_TASK REQUIREMENTS_: According to the passage on ethnography, what is the comparative study of cultures called?

Ethnography is the descriptive study of a human society, based on data obtained primarily from fieldwork. The ethnographer immerses himself or herself in the life of a social group in order to collect all the necessary data. Ideally, the ethnographic method should allow the researcher to completely understand another culture, and the behavior of the people who live in it. However, there are various difficulties involved in gathering authentic data in this way, due to the tendency of people to see and act from the perspective of their own culture. By making effort to divest themselves of self-centered thinking, ethnographers are able to gain deeper understanding of those formerly "alien" societies, and thus to bring the various cultures of the world into deeper understanding and more harmonious relationships.
Ethnography (from the Greek words ethnos = nation, and graphein = writing) refers to the qualitative research method of describing human social phenomena, based on data obtained primarily from fieldwork. The goal is a complete, accurate description of the culture being studied, on its own terms. Ethnography should not be confused with ethnology, which is the comparative study of cultures. Although ethnographic studies inevitably involve some comparisons with other cultures, their primary purpose is not comparison.

_EXCERPTED DATA_:

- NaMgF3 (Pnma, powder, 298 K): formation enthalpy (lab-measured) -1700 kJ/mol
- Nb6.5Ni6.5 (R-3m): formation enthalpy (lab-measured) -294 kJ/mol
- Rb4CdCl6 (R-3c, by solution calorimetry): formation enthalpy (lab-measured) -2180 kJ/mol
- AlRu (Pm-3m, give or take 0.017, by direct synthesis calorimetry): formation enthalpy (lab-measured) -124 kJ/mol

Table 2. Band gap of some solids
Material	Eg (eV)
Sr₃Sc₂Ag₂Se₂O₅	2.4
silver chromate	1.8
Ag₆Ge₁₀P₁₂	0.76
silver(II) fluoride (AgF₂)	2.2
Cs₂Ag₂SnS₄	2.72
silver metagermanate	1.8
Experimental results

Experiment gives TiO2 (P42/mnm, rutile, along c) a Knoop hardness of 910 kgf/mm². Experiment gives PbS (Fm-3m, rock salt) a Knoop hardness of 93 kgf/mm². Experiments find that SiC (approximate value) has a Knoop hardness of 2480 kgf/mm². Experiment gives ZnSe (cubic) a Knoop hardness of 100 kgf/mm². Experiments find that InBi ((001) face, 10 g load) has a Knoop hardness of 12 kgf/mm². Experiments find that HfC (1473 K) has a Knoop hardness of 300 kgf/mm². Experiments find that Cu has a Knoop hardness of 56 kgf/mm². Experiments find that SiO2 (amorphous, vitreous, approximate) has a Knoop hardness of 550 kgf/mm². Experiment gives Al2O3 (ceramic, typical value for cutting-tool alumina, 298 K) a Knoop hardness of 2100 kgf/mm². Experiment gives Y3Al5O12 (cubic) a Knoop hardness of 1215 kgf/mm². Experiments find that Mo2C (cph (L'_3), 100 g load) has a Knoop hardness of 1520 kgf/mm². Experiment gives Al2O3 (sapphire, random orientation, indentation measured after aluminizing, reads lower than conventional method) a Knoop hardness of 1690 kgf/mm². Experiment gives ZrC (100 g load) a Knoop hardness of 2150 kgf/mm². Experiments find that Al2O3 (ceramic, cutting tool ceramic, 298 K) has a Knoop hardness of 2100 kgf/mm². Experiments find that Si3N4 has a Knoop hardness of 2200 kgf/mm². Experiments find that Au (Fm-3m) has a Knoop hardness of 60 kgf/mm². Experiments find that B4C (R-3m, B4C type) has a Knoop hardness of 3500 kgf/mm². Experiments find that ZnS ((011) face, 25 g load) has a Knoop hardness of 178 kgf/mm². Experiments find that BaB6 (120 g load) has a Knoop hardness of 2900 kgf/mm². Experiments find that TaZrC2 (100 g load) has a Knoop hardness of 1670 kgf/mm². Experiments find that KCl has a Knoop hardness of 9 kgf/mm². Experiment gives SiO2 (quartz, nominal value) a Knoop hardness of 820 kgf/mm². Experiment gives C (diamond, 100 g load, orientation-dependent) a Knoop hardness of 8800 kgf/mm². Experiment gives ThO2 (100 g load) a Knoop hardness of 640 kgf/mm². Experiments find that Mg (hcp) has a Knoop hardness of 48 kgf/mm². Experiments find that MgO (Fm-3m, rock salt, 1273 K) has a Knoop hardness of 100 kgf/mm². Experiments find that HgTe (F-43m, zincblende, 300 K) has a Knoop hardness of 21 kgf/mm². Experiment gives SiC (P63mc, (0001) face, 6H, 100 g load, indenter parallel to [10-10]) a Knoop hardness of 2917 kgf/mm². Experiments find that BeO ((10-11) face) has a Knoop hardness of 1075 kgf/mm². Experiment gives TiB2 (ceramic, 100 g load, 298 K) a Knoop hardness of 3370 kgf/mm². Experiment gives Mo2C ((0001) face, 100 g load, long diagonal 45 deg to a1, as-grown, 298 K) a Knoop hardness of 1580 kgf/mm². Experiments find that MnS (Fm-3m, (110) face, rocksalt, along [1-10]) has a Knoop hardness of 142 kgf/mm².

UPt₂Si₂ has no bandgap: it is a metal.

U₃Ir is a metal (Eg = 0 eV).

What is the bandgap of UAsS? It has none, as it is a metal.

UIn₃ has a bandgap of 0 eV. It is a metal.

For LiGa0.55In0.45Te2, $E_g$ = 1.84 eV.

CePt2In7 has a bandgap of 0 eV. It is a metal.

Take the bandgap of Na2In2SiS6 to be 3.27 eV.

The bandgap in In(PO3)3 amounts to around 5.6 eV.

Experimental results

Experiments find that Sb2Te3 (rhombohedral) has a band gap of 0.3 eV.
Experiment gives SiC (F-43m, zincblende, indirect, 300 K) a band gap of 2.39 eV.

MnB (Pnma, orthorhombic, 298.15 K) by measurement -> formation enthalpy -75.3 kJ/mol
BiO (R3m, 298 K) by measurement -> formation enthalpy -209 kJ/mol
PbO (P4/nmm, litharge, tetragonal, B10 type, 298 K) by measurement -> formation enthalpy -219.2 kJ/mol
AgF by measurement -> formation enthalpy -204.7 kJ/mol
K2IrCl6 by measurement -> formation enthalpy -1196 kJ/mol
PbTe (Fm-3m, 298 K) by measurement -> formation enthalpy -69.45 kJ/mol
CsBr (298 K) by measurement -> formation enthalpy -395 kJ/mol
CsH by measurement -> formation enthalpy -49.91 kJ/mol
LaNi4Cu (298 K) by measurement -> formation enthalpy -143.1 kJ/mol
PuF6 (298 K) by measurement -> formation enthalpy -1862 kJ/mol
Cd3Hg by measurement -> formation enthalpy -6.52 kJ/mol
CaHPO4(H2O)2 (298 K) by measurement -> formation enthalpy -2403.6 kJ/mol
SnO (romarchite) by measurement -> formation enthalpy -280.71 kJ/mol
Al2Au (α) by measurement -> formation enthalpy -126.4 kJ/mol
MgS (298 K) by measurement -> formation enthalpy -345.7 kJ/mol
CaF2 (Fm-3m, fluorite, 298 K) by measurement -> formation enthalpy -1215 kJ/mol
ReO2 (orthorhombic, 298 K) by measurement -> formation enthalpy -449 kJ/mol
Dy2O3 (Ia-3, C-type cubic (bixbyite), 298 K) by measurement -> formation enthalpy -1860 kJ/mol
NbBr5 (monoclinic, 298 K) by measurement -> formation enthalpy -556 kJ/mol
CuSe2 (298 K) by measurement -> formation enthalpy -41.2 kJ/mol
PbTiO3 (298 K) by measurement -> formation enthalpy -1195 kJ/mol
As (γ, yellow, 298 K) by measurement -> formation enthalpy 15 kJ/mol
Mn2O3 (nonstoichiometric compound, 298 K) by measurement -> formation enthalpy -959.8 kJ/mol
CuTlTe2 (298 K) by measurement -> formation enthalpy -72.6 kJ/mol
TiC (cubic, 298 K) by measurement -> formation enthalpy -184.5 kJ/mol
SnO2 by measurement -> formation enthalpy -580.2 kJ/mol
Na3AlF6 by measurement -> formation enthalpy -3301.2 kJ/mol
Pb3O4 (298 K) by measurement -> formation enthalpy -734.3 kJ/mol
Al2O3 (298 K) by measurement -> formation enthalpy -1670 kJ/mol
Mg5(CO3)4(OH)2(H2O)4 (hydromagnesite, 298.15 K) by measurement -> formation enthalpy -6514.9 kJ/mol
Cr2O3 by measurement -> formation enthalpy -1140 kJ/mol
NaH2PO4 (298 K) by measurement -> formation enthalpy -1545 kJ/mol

_TASK RESULT_: Ethnology